ReplyDelete1. Many forms of punishment exist in varying degrees of severity, each resonating differently with each individual subject,
2. I was the by product (by today’s standards) of a physically & mentally abusive environment thereby teaching me exactly what I didn’t wish to be or want to repeat as a parent,
3. My older brother’s wife raised her two boys with the Dr. Spock, “spare the rod, spoil the child” approach, I believe due to this being the child rearing technique of choice in her household & most likely a underlying fear/belief my brother’s inability to recognize his repetition of learned loud, threatening childhood mannerisms may also include the often remorseless, over the edge, physical pounding delivered for perceived transgressions,
4. As a result, my brother’s children are nearly manic depressive e.g. their sole mental states dwell between happy (only when being completely hedonistic) and somewhere between numb or downright incorrigible curmudgeons when corrected or directed to do something necessary (either for themselves, their parents, or the greater good),
5. My children on the other hand are mostly happy only having their occasional “moments” of surliness driven by selfishness which is immediately and appropriately corrected,
6. Our approach has often been to try (we don’t always succeed) to balance each other as disciplinarians i.e. good cop bad cop where each changes roles often (not in a single event response – you don’t want to appear bipolar or unbalanced) which keeps each other from going overboard,
7. You need to appreciate, to realize, you are a teacher first and a parent second,
8. Children are far smarter & more perceptive than most folks give them credit for i.e. every situation, every action/reaction is a teaching event, a lesson learned, filed away,
9. We give our children this direction – take care of the stuff you know is your responsibility, don’t sass your parents, treat others like you want to be treated, if you get to a point where you are doing something you’re unsure of, you must stop & ask yourself, “Is this the right or wrong thing to do?” If you answer the question honestly, you’ll never go wrong and will rarely hear anything from us. Mess up and we’ll be on you like a bad rash. The choice is yours.
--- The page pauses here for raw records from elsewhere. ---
DFT results

r2SCAN+rVV10 gives ZrVSb [P4/nmm] a formation energy per atom of -0.55 eV atom⁻¹.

{"formula": "BaCaH2O2At2", "sg": "Cm", "xc": "r2SCAN+D3(BJ)", "static relative permittivity": 8.3}
{"formula": "InAl4P4As", "sg": "R3m", "xc": "optB86b-vdW", "remark": "doubtful: it includes the strain energy of another functional's geometry", "ΔHf [eV/atom]": -0.51}
{"formula": "PtTe", "sg": "R-3m", "xc": "rVV10", "atomic volume [Å³/atom]": 24.4, "measured": "volume = 22.65 Å³/atom (diffraction)"}
{"formula": "TiMo2Sn", "sg": "Ama2", "xc": "PBEsol", "ΔHf [eV/atom]": -0.22}
{"formula": "Fe2Co2NiPt3", "sg": "Fmmm", "xc": "PBEsol", "net magnetic moment μ [Bohr magnetons per atom]": 1.38}
{"formula": "Sc6TaNbO2", "sg": "Fm-3m", "xc": "r2SCAN", "lowest zone-centre optic mode frequency (negative when imaginary) [cm^-1]": 57.02}
{"formula": "Ba2InPO6", "sg": "Fm-3m", "xc": "PBEsol", "ΔHf [eV/atom]": -2.32}
{"formula": "CaGe2Br6", "sg": "R-3m", "xc": "HSE06", "calculated energy gap [eV]": 2.93}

Calculated properties

According to OFR2, monoclinic ordered PbZnS0.5Te1.5 [No. 6] has a harmonic mean of the directional hole effective masses of 0.418 m0. According to r2SCAN+D3(BJ), orthorhombic Cl3NaZn [No. 36] has a harmonic mean of the directional hole effective masses of 1.586 m0, a GH of 7.06 GPa, a Young's modulus (Voigt–Reuss–Hill average) of 18.76 GPa and an isotropic Poisson ratio (VRH) of 0.328.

- In(SeO4)F (C2/m): r2SCAN (remark: has imaginary modes) lowest phonon frequency ω_min (imaginary shown as negative) -88 cm⁻¹, maximum phonon frequency 988 cm⁻¹, highest longitudinal-optic mode frequency at the Brillouin zone centre 986 cm⁻¹
- K3AgCr2O8 (P-3m1): r2SCAN (remark: has imaginary modes) lowest phonon frequency ω_min (imaginary shown as negative) -39 cm⁻¹, maximum phonon frequency 1025 cm⁻¹, highest longitudinal-optic mode frequency at the Brillouin zone centre 1025 cm⁻¹
- Si(PO4)(OH) (C2/c): r2SCAN (remark: has imaginary modes) lowest phonon frequency ω_min (imaginary shown as negative) -124 cm⁻¹, maximum phonon frequency 3657 cm⁻¹, highest longitudinal-optic mode frequency at the Brillouin zone centre 3657 cm⁻¹
- RbCu2Br3 (Cmcm): r²SCAN+rVV10 (remark: has imaginary modes) lowest phonon frequency ω_min (imaginary shown as negative) -11 cm⁻¹, maximum phonon frequency 222 cm⁻¹, highest longitudinal-optic mode frequency at the Brillouin zone centre 222 cm⁻¹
Computed values

Crystal; Space group; Method; Density of states within about 0.4 eV of the Fermi level [states/eV per atom]; Energy of mixing from BaLaSb and BaLaAs in the I4/mmm structure [meV/atom]
Ba2La2SbAs; Cmcm; r²SCAN+SOC; 0.959; 15.83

oxygen on Ni(111), after 220 L of O2 at 200 K by kinetic Monte Carlo on r2SCAN (VASP) => oxygen coverage 0.48 ML
oxygen on a monolayer of Rh on Pt(111), after 300 L of O2 at 600 K by kinetic Monte Carlo on PET-MAD (a learned potential) => oxygen coverage 0.85 ML
oxygen on the (111) face of copper after a 30-langmuir dose of O2 at 400 K by kinetic Monte Carlo on the mean of r2SCAN and BEEF-vdW (remark: a bulk oxide is more stable; a saddle wasn't confirmed) => oxygen coverage 0.22 ML
oxygen on a monolayer of Pd on Ru(0001), after 1 L of O2 at 700 K by kinetic Monte Carlo on the mean of r2SCAN and BEEF-vdW => oxygen coverage 0.00 ML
Calculated properties

We ran HSE06 on SrCoO6Br [P312] (lattice fixed to that of SrCoO6I) and found that its calculated VBM–CBM gap is 3.13 eV. We ran HSE06 on NbRhPtZn [I-4m2] and found that its calculated VBM–CBM gap is 0.00 eV. We ran PBE0-1/3 on MgSiO3 post-perovskite [Cmcm] and found that its calculated VBM–CBM gap is 8.68 eV. Experiment gives MgSiO3 (enstatite, Pbca) a band gap of 8.8 eV (300 K, normal-incidence specular reflectance). We ran HSE06 on CdTe [P4_2/mnm] and found that its calculated VBM–CBM gap is 1.64 eV. Experimentally, CdTe (phase not stated) has a band gap of 1.44 eV (300 K, direct; zincblende and wurtzite not distinguished). When In2Al3P4Sb [R3m] ((11-20)-plane biaxial strain: +2%, cell clamped out of plane) is calculated with r²SCAN, the calculated VBM–CBM gap is 0.66 eV. We ran v2-sregTM on W5Ag [Cmmm] and found that its calculated VBM–CBM gap is 0.00 eV. When CdB2GeO6 [R-3] is calculated with HSE06, the calculated VBM–CBM gap is 5.41 eV. When Ir4SbAs3Se4 [R3] is calculated with DD-RSH-CAM, the calculated VBM–CBM gap is 1.89 eV. When Nb6IrPd [I4/mmm] is calculated with HSE06, the calculated VBM–CBM gap is 0.00 eV. We ran HISS on SrTiO3 [P2_1/m] (uniaxial [001] strain of +3%, laterally clamped) and found that its calculated VBM–CBM gap is 6.53 eV. As measured, unstrained SrTiO3 (perovskite, Pm-3m) has a band gap of 3.3 eV. When LaAs2O4I [P4/mmm] is calculated with HSE06, the calculated VBM–CBM gap is 0.00 eV. When GaAlB2P4 [Amm2] is calculated with HSE06, the calculated VBM–CBM gap is 1.40 eV. When GaPSSe3 [P1] is calculated with AM05, the calculated VBM–CBM gap is 1.62 eV. We ran GW (G0W0 from r2SCAN) on Cs2SrZn2Se4 [C2/m] and found that its calculated VBM–CBM gap is 3.35 eV. When NiRu [Pm-3m] (on the lattice of NiMn) is calculated with HSE06, the calculated VBM–CBM gap is 0.00 eV. When PdIn2 [I4/mcm] is calculated with vdW-DF3-opt2, the calculated VBM–CBM gap is 0.00 eV.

Simulation summary

Within r2SCAN, trigonal barium silicide is found to have a cell volume per atom of 25.6 Å3/atom. Experimentally, it has a volume of 25.20 Å³/atom (diffraction). Within GAM, antiperovskite Ca3SnO (-1.5% axial strain in the [111] direction) is found to have a cell volume per atom of 23.3 Å3/atom. In the lab, unstrained Ca3SnO (Pm-3m) shows a volume of 22.59 Å³/atom (diffraction). Within HSE06, NaKSeO4 (No. 82) is found to have a cell volume per atom of 20.8 Å3/atom. HfTa2N (No. 129) was studied in PET-OMat-S (machine-learned potential), where its cell volume per atom equals 15.2 Å3/atom. CuAgB2S2Se2 (No. 5) (-1.6% equibiaxial strain in (010)) was studied in LDA, where its cell volume per atom equals 15.6 Å3/atom. Within rSCAN, B3 zinc monoxide (+1.2% axial strain in the [001] direction) is found to have a cell volume per atom of 11.8 Å3/atom. Measurements on unstrained ZnO (P63mc) find a volume of 11.90 Å³/atom (293 K, diffraction). Sn2SSe (No. 31) was studied in r2SCAN+rVV10, where its cell volume per atom equals 26.0 Å3/atom. Within PBEsol, Sn2Pb2SSe3 (No. 160) is found to have a cell volume per atom of 26.6 Å3/atom. Within PBEsol, Sr2AgAl (Amm2) is found to have a cell volume per atom of 31.5 Å3/atom. Within MS0, β-MoSi2 (P6222) is found to have a cell volume per atom of 13.3 Å3/atom. Experiment gives MoSi2 (I4/mmm) a volume of 13.42 Å³/atom (diffraction). carborundum (No. 65) (pressure: 9 GPa) was studied in LDA, where its cell volume per atom equals 13.1 Å3/atom. In the lab, SiC (R3m) at ambient pressure shows a volume of 10.33 Å³/atom (diffraction). CdZn4S2Te3 (R3m) (+1.6% biaxial strain in the (10-10) plane) was studied in r2SCAN, where its cell volume per atom equals 26.6 Å3/atom. Ba2SeSI2 (No. 5) was studied in PBEsol+D3, where its cell volume per atom equals 35.3 Å3/atom. Within PET-MAD-S 1.6+D3(BJ) (machine-learned potential), SrCa2NP (No. 123) is found to have a cell volume per atom of 22.0 Å3/atom. Cu2CdSiSe4 (Pmn21) was studied in PBEsol, where its cell volume per atom equals 21.9 Å3/atom. Within MS2, CaCuGeSi2 (No. 107) is found to have a cell volume per atom of 17.4 Å3/atom. Within r2SCAN, InGa5As5Sb (No. 156) is found to have a cell volume per atom of 24.7 Å3/atom. Ta2V3Fe (No. 166) was studied in HSE06, where its cell volume per atom equals 14.2 Å3/atom. Within HSE06, CdPbSnS3 (Pmn21) is found to have a cell volume per atom of 24.2 Å3/atom. Within r2SCAN, NbV2SiC4 (P3m1) is found to have a cell volume per atom of 11.8 Å3/atom. NiSnF6 (No. 148) was studied in r2SCAN, where its cell volume per atom equals 12.9 Å3/atom. In experiments on NiSnF6 (R-3), the volume is 13.18 Å³/atom (diffraction). Rb2Zn2OSe2 (No. 12) (+2% axial strain in the [100] direction) was studied in PET-OMat-S+D3(BJ) (machine-learned potential), where its cell volume per atom equals 24.0 Å3/atom. Within PET-OMat-S (machine-learned potential), Ba2OsH6 (No. 225) is found to have a cell volume per atom of 14.8 Å3/atom. BiCuSeO (No. 129) (pressure: 12 GPa) was studied in PBEsol, where its cell volume per atom equals 15.2 Å3/atom.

First-principles data

With r²SCAN with HSE06 band edges, we obtain for Ti_i in monoclinic HfO2 in P21/c (remark: a lower state may be missing; an unsure finite-size correction; such peaks were too low in GaN) an emission peak if radiative (hole capture at charge +2) of 2.27 eV.
With rev-vdW-DF2, we obtain for AlCl3 on an initially clean (110) surface of RuO2 (coverage 0.85 per nm², intact) (remark: the same calculation in r2SCAN+rVV10 missed its lab check; counts from the monomer, though the vapour can be largely dimers) an adsorption energy (negative if bound) of -2.97 eV.
With dielectric-dependent range-separated hybrid r²SCAN, we obtain for O2-for-S substitution in a free-standing octahedral (1T) HfS2 monolayer (remark: such values missed their lab check) a transition level above valence band (0/-2) of 1.90 eV, a transition level below conduction band (0/-2) of 1.16 eV and a transition level relative to the vacuum level (0/-2) of -5.60 eV.
With RPBE-D3//r²SCAN+rVV10, we obtain for SiCl4 on bare alpha-Al2O3(0001) (coverage 0.73 per nm², intact) (remark: not checked against measurements; at best metastable, as a reacted form is lower in r2SCAN+rVV10) an adsorption energy (negative if bound) of -0.64 eV.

First-principles data

With PBE0-D3(BJ)/SMD//B3LYP-D4, we obtain for aqueous Si-F bond hydrolysis in the halogen-etched Si model cluster Si(SiH3)3-F (associative pathway in pure water, 3 extra explicit H2O) (remark: this method missed its lab check; in ωB97M-V/SMD it lies below a neighboring minimum, so is no barrier from that side) a first transition-state Gibbs energy referenced to infinitely separated reactants (silicon–oxygen bond formation and 2 hydrogen transfers, 25 °C) of 68.7 kJ/mol.
With PBE0-D3(BJ)/SMD//B3LYP-D4, we obtain for water-induced Si–O bond scission in aqueous Si(OH)3-OSiH3 (a molecular model of SiO2) (associative pathway in pure water, 6 extra explicit H2O) (remark: this method missed its lab check; in ωB97M-V/SMD it lies below a neighboring minimum, so is no barrier from that side) a G(TS1) − G(separated reactants) for Si–O bond formation with H transfer at 25 °C of 59.2 kJ/mol, a ΔG of TS2 vs. separated reactants (H transfer, 25 °C) of 69.9 kJ/mol and a ΔG(separated reactants → Si-O cleavage TS3) at 25 °C of 72.0 kJ/mol.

Q: What does r²SCAN give for TaGe (Pnma)?
A: The ΔH_f is -0.07 eV per atom.

Q: What does r²SCAN give for B2 ScCu (Pm-3m)?
A: The D_calc is 5.32 g/cc, the decomposition energy (negative if stable) is -36 meV atom⁻¹, the E_coh per atom is 4.23 eV per atom and the DOS at E_F is 0.62 per eV per atom.

Task: estimate the r²SCAN+rVV10 result for LiRhTe2 (P-3m1).
Answer: D_calc 7.08 g/cc, decomposition energy (negative if stable) 34 meV atom⁻¹, E_coh per atom 3.80 eV per atom and DOS at E_F 0.23 per eV per atom

Task: estimate the anisotropic Eliashberg theory in r²SCAN result for Ni3RuSi2 (P2_1/m) (spin-orbit: if heavy).
Answer: anisotropic Eliashberg T_c (r2SCAN, with any spin-orbit correction) 0.0 K

Q: What does r²SCANh give for Ag3Cu3P2S8 (P1)?
A: The ΔH_f is -0.35 eV per atom.

Q: What does Boltzmann equation in r²SCAN give for BaSiO3 (P-1)?
A: The fractional contribution of intermode tunnelling to κ_ph at room temperature from the phonon Boltzmann equation in r2SCAN is 22.62 %, the κ_L,max/κ_L,min (r2SCAN, 300 K) is 1.65, the lattice thermal conductivity along the least conductive direction at room temperature (r2SCAN) is 0.91 W/mK, the mean fractional phonon linewidth ⟨Γ/ω⟩ at room temperature from r²SCAN is 2.9 % and the r2SCAN BTE lattice thermal conductivity at room temperature, averaged over x, y and z is 1.16 W/mK.

Measurements on BeO (P63mc) find a density of 2.9 g/cm³ (discontinuous fibre) and a cohesive energy of 6.0403 eV per atom (hexagonal, 0 K).
Task: estimate the r²SCAN+rVV10 result for wurtzite BeO (P6_3mc).
Answer: D_calc 3.03 g/cc, decomposition energy (negative if stable) -2986 meV atom⁻¹ and E_coh per atom 6.37 eV per atom

Task: estimate the r²SCAN result for Ti3MoAl2 (P-3m1).
Answer: r2SCAN electron-phonon resistivity at room temperature in the lowest-resistivity direction 57.32 μΩ cm, ρ_max/ρ_min over crystal directions in r2SCAN 1.15, electrical resistivity due to phonon scattering at 77 K, calculated with Ziman's formula and the r2SCAN functional 6.93 μΩ cm, temperature coefficient of resistivity (TCR) due to electron-phonon scattering at room temperature, calculated with r2SCAN 0.385 % per K, Drude relaxation time at room temperature (r2SCAN) 32.1 fs and Drude plasma frequency calculated with r2SCAN 1.59 eV

Task: estimate the HSE06 result for Mg2VO4 (I4_1/amd).
Answer: theoretical E_g 2.36 eV

Task: estimate the r²SCAN result for the (0 1 0) facet of K2Er2B2SeO10 (P2_1/c).
Answer: specific surface energy 0.70 J/m^2

Q: What does r²SCAN+rVV10 give for the (1 1 1) facet of Cu3InTe4 (P-4m2)?
A: The vacuum work function is 4.94 eV.

Task: estimate the r²SCAN+rVV10 result for KTa2Te4 (Pmm2).
Answer: net spin moment 0.00 Bohr magnetons per atom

Simulation summary

| crystal | symmetry | method | remark | result |
|---|---|---|---|---|
| Mn3Fe2Pt3Ni4 | Pm | r2SCAN | not the ground state | calculated electronic band gap 0.00 eV |
| gold nickel antimonide AuNiSb₂ | P3̄m1, trigonal | PBE | - | lowest q = 0 optical phonon frequency ν_opt (minus sign if imaginary) 69.87 cm^-1 |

With HSE03, we obtain for a sheet of SrPbPI (space group R3m) (1 layer) (remark: doubtful) an E<sub>vac</sub> − E<sub>CBM</sub> of 4.9 eV.
Calculations on a TiCo<sub>2</sub>Al<sub>2</sub>(110) slab (space group I4mm, No. 107) (7.9-Å-thick slab) with revPBE yield a density of states within about 0.2 eV of the Fermi energy of 0.852 states/eV per atom.
With SCAN, we obtain for a MgZnSSe(11-20) slab (space group P3m1, No. 156) (10.1-Å-thick slab) a VBM depth below vacuum of 6.4 eV.
Calculations on an isolated sheet of SnSSe (space group P2<sub>1</sub>/m, No. 11) (3 ML) with HSE06@PBE yield a VBM depth below vacuum of 6.5 eV.
With HSE06@PBE, we obtain for a neutral vacancy on the oxygen sublattice in zircon-type BNbO<sub>4</sub> (supercell size: 36 atoms) a computed max. energy gap near E<sub>F</sub> of 2.984 eV and a computed highest occupied to lowest unoccupied eigenvalue gap of 1.021 eV.
With EAM (force field), we obtain for CoPd<sub>2</sub>Ni (space group Pmm2, No. 25) a B<sub>0</sub> of 174 GPa.
With PBE, we obtain for a (111) surface slab of LuGa<sub>3</sub> (approx. thickness 10 Å, In instead of the outermost Ga) a work function φ of 4.1 eV.
With HSE06, we obtain for AsBr5Mg4 (space group P-62m) a computed E<sub>g</sub> of 2.7 eV.
With WC, we obtain for Li4Zn4AsP3 (space group P-43m) a m<sub>e</sub>* of 0.24 m_e.
Calculations on antimony at the arsenic position (site 2 of 2) in In<sub>5</sub>P<sub>3</sub>As<sub>2</sub> (space group Cm, No. 8) (1 in every 6 substituted) with PBEsol yield a lattice parameter a of 7.333 Å, a lattice parameter b of 4.237 Å, a unit-cell edge length c of 17.51 Å, a mean dopant-site bond length (CN = 4) of 2.762 Å and a ΔV/V (per-atom volumes) of 1.783 %.
Calculations on a neutral Ge interstitial in HfGeTe4 (space group Cmc21) (36-atom cell) with PBE+D3(BJ) (remark: doubtful) yield a M<sub>tot</sub> per cell of 0.168 Bohr magnetons and a largest on-site spin moment of 0.013 Bohr magnetons.
Calculations on a ZnHgSTe(11-20) slab (space group P3m1, No. 156) (8.6-Å-thick slab) with PET-OMat-S (machine-learned potential) yield a surface energy of 0.1 J/m^2.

Calculated properties

Compound; Space group; Theory; Energy of formation [eV per atom]
CuTe3TiTl; P2_1/m, no. 11; r2SCAN+rVV10; -0.55
EuRh2P2; I4/mmm; DFT (r2SCAN); -1.09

DFT (PBE) run on B2 HfRu, (110) face, 11.5 Å thin film finished: D(E) averaged from about 0.2 eV below to about 0.2 eV above E_F = 0.607 states/eV per atom
MACE-MPA-0+D3(BJ) (machine-learned potential) run on rock salt yttrium(III) nitride finished: volume = 15 Å3/atom; vs experimental value: volume = 14.65 Å³/atom (diffraction)
PBE+D3(BJ) run on WMoS4 (R3m), neutral vacancy on the W sublattice, 24-atom supercell finished: mean radial displacement of the defect's first coordination shell (positive outward) = -0.010 Å, maximum displacement of a host atom from its unrelaxed position = 0.062 Å
DFT (PBEsol) run on hcp palladium (P6_3/mmc), (10-10) face, 9.4 Å thin film finished: avg. NN distance r_NN = 2.657 Å, film thickness t from the outermost nuclear positions = 6.953 Å, shortest interatomic distance = 2.657 Å
vdW-DF-C09 run on In2GaAlSbAs3 (Cm) finished: calculated VBM–CBM gap = 0.0 eV
DFT (PBEsol) run on MgZn2Se3 (P3m1), neutral vacancy on the Mg sublattice, pure-element reservoirs, 24-atom supercell finished: defect formation enthalpy ΔH_f = 4.5 eV
PBE+D3(BJ) run on W2Mo2Se7Te (Pm), neutral vacancy on the Se sublattice (site 7 of 7), 24-atom supercell finished: mean radial displacement of the defect's first coordination shell (positive outward) = -0.043 Å, maximum displacement of a host atom from its unrelaxed position = 0.050 Å
DFT (PBE) run on In2TaNbP4Br4, 2D form (remark: doubtful) finished: electron affinity (EA) = 5.4 eV
DFT (PBE) run on VWSi4 (C2/m) finished: unit-cell edge length a = 8.473 Å, unit-cell parameter b = 3.198 Å, c = 6.369 Å, volumetric mass density = 7.209 g/cm3, avg. NN distance r_NN = 2.582 Å, angle between the a and c axes of the conventional cell = 112.1 °
DFT-LDA run on GeSb2Se2Te2, 2D form (remark: doubtful) finished: electron affinity (EA) = 4.4 eV
MACE-MPA-0 (machine-learned potential) run on MgZnO2 (C2/m) finished: formation energy from the elements = -2.1 eV atom⁻¹
DFT (PBEsol) run on Na2LiSc3N3Cl3 (Cm) finished: volume = 15 Å3/atom
DFT (PBEsol) run on YSc2InN4 (I-4m2), (100) face, 4.6 Å thin film finished: electron affinity (EA) = 2.6 eV
DFT (PBEsol) run on smithsonite (zinc(II) carbonate) (R-3c), neutral interstitial C, pure-element reservoirs, 40-atom supercell finished: defect formation enthalpy ΔH_f = 4.8 eV
PBE0@PBE run on GaS (gallium monosulfide) (R-3m), 2D form, 2-layer finished: electron affinity (EA) = 3.2 eV
SevenNet-0 (machine-learned potential) run on RuFe2Ni (P4/mmm) finished: lowest optical phonon frequency at Γ (imaginary shown as negative) = 155.9 cm-1
PET-OMat-S (machine-learned potential) run on WMoN2 (P63/mmc) finished: C44 = 208.1 GPa
hybrid DFT (HSE06) run on Pb2HfTiO6 (P4mm), substitutional In impurity at the Pb site, substitution level 1/6 finished: calculated electronic gap between occupied and empty levels = 1.403 eV, net spin magnetization integrated over the cell = 1 μ_B, maximum local spin moment = 0.195 μ_B
PET-OMat-S (machine-learned potential) run on HfZrN2 (P-6m2) finished: lowest optical phonon frequency at Γ (imaginary shown as negative) = 145.1 cm-1
DFT (PBE) run on W2Si3Ge (Amm2) finished: volume = 14 Å3/atom
HSE06@PBE run on Si3GeSn2 (Imm2) finished: calculated VBM–CBM gap = 0.7 eV
DFT (PBE) run on InGaAl2N4 (I-4), (100) face, 4.6 Å thin film finished: electron affinity (EA) = 3.4 eV
LAK run on InGaAlAs3 (Pmm2) (remark: doubtful: it includes the strain energy of another functional's geometry) finished: formation energy from the elements = -0.5 eV atom⁻¹
DFT-LDA run on TiPtSi2 (Pmn2_1) (remark: doubtful: it includes the strain energy of another functional's geometry) finished: formation energy from the elements = -0.7 eV atom⁻¹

Simulation summary

* Bi2Sb4S2Te7 [P3m1, #156], neutral point defect V_Sb (site 3 of 4), 45-atom supercell: HSE06+D3(BJ) calculated largest spacing between adjacent energy levels near the Fermi level 0.453 eV
* Cd2GeAs4 [Pnma, #62], point defect Al_As (3-fold site), substitution level 1/16: HISS calculated largest spacing between adjacent energy levels near the Fermi level 0.850 eV, calculated HOMO-LUMO energy gap ΔE_HL 0.850 eV
* Ba2ZrSnO6 [Fm-3m]: r2SCAN0 calculated largest spacing between adjacent energy levels near the Fermi level 7.356 eV, calculated HOMO-LUMO energy gap ΔE_HL 7.356 eV; vs experimental value: BaZr0.5Sn0.5O3 (alloy, Pm-3m): band gap = 4.2 eV (UV-vis diffuse reflectance at room temperature)
* Hg3ZrSe2Cl6 [P2_1/c, #14], point defect Ga_Hg (site 1 of 2), substitution level 1/6: B3PW91 calculated largest spacing between adjacent energy levels near the Fermi level 1.583 eV, total magnetization of the cell 1 Bohr magnetons, largest atomic spin magnetic moment 0.263 Bohr magnetons
* Sc2HfSiO7 [Cm, #8], neutral point defect V_Hf, 44-atom supercell: DD-RSH-CAM (remark: doubtful) calculated largest spacing between adjacent energy levels near the Fermi level 4.997 eV
* BaLaAgS3 [Cmcm, #63]: B3PW91 calculated largest spacing between adjacent energy levels near the Fermi level 3.255 eV, calculated HOMO-LUMO energy gap ΔE_HL 3.255 eV
* α-NiMoO4, point defect Mg_Ni (site 1 of 2), substitution level 1/4: HSE06 hybrid DFT calculated largest spacing between adjacent energy levels near the Fermi level 4.000 eV, calculated HOMO-LUMO energy gap ΔE_HL 4.000 eV, total magnetization of the cell 6 Bohr magnetons, largest atomic spin magnetic moment 1.682 Bohr magnetons; vs experimental value: undoped NiMoO4 (C2/m): band gap = 2.2 eV
* ferroelectric LiNbO3 [R3c], P substituting for O, 1 in 24: HSE06 hybrid DFT (remark: doubtful) calculated largest spacing between adjacent energy levels near the Fermi level 1.702 eV; vs experimental value: undoped LiNbO3 (trigonal, R3c): band gap = 4.2 eV (single crystal)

Calculated properties

HSE06 run on ordered CsLiSe0.5S0.5 (Pmma, #51) finished: net spin moment = 0.00 Bohr magnetons per atom
r²SCAN run on Ti6Sn3N4 (P-6m2) finished: E_f = -1.25 eV per atom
Calculated properties

According to r2SCAN meta-GGA, RaAl₂O(BO₃)₂ (space group R32) has a m_h* (ab plane) of 1.6 m₀.

At the r2SCAN meta-GGA level, Ag2PtF6 (space group P42/mnm) shows an in-plane (ab) electron effective mass of 0.96 m₀.

At the r2SCAN+rVV10 level, Li₂PdCl₅ (space group Cmcm) shows a bare conduction-electron plasma energy E_p of 2.53 eV, a minimum Drude plasma frequency over polarization directions of 0.12 eV, a lowest plasmon energy ħω_pl of 2.55 eV, an interband absorption edge of 2.42 eV, an extent of the optically clear region above the plasmon energy of 0.00 eV and an absorptance averaged over the solar spectrum in the opaque limit of 65 %.

At the r2SCAN+U level, FeBO₃ (space group P6₃/mmc) shows a site-averaged Fe spin moment (incl. induced contributions) of 5 μB.

At the r2SCAN meta-GGA level, YZrGa (space group I4/mmm) shows a bare conduction-electron plasma energy E_p of 3.10 eV, a minimum Drude plasma frequency over polarization directions of 2.39 eV, a lowest plasmon energy ħω_pl of 14.15 eV, a Q_LSP (−ε′/ε″) at 633 nm of 0.47, an absorptance averaged over the solar spectrum in the opaque limit of 43 % and a visible light transmittance of a 10 nm film of 42 %.

According to r2SCAN meta-GGA, Mn₂Pd₅Pt (space group Pbam) has a size of the spin moment per manganese atom with spin-orbit interaction included of 4.14 μB, a size of the spin moment per palladium atom with spin-orbit interaction included of 0.19 μB, a size of the spin moment per platinum atom with spin-orbit interaction included of 0.18 μB and a total spin magnetic moment with spin-orbit coupling of 9.40 μB per formula unit.

At the r2SCAN meta-GGA level, V3AlC2 (space group P63/mmc) shows an incompressibility of 211 GPa.

According to r2SCAN+rVV10, SrCaI2Br2 (space group C2/m) has an atomic volume of 39 Å³ per atom.

At the r2SCAN meta-GGA level, Hf₃B₃C (space group Cmcm) shows an absorption cross section per unit volume of a small sphere in water from 400 to 700 nm of 12 μm²/μm³ and an absorption cross section per unit volume of a small sphere in water from 700 to 1350 nm of 5.0 μm²/μm³.

According to r2SCAN meta-GGA, YCoZn₂ (space group Cmcm) has a ΔE_f of -0.2 eV per atom.

According to r2SCAN meta-GGA, KNaCeF₆ (space group P3̄) has a m_h* (ab plane) of 13 m₀ and a m_h* along c of 16 m₀.

At the r2SCAN meta-GGA level, CaLaGa3S7 (space group P21) shows a Bader volume averaged over Ca sites of 14.9 Å³, a Bader volume averaged over La sites of 21.9 Å³, a Bader volume averaged over Ga sites of 12.5 Å³ and a Bader volume averaged over S sites of 30.4 Å³.

At the r2SCAN meta-GGA level, Y₂Ag₂In (space group P4/mbm) shows a Bader volume averaged over Y sites of 16.9 Å³, a Bader volume averaged over Ag sites of 27.1 Å³ and a Bader volume averaged over In sites of 31.1 Å³.

According to r2SCAN meta-GGA, TiSe (space group P6̄m2) has an absorptance averaged over the solar spectrum in the opaque limit of 51 %, a visible light transmittance of a 10 nm film of 25 %, a hyperbolic spectral bandwidth Δ(ħω) of 0.00 eV and an interband ε_2 averaged over 800–2500 nm of 25.

At the r2SCAN+rVV10 level, Ag₄SiTe₅ (space group I4) shows a bare conduction-electron plasma energy E_p of 3.69 eV, a minimum Drude plasma frequency over polarization directions of 3.37 eV, a lowest plasmon energy ħω_pl of 14.91 eV, an absorptance averaged over the solar spectrum in the opaque limit of 47 %, a visible light transmittance of a 10 nm film of 46 % and a hyperbolic spectral bandwidth Δ(ħω) of 0.00 eV.

At the r2SCAN meta-GGA level, AcMnPtO6 (space group P312) shows a calculated band gap including spin-orbit coupling of 0.00 eV.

10. We try to make every effort to explain rationale why you are doing (or did) something so even if they don’t comprehend the reason initially, they will make the realization/association later,
11. We try not to contradict each other in front of them; to show a unified approach, even if you don’t agree with each other’s response, go off and discuss quietly (kids have the ability to hear a mouse fart @ 2000 feet when you’re saying something you would rather they didn’t hear) admit your mistakes with transparent honesty later and apply those learning’s for the next lesson,
12. If your approach is one sided (one parent dominates) and weakly inappropriate (“You’re in timeout!” and they act unphased/unaffected) then they’ll quickly learn and apply how to manipulate you to their advantage then find, probe, & continually expand the limits of your tolerance,
13. You need to be consistent with each other and with yourself, admit your mistakes freely, and always explain openly, never forget to tell them you love them even when you must punish them to establish rules & limits for tolerable behavior.
14. No offense intended but, sometimes the only certain method for imprinting a negative action vs. consequence association is to turn their little backsides red, be absolute & unwavering about it, and explain yourself after they’ve had time to absorb the lesson and appreciate it from a more objective perspective. You’ll feel badly (if you don’t you’re not human) and need time to calm yourself down and shouldn’t deliver it in a heated fashion or without “supervision” to prevent accidental passionate overreaction,
I’ve only heard glowing reports from our children’s teachers & other parents so, I’m pretty sure this approach has paid itself off with enormous dividends in their cases.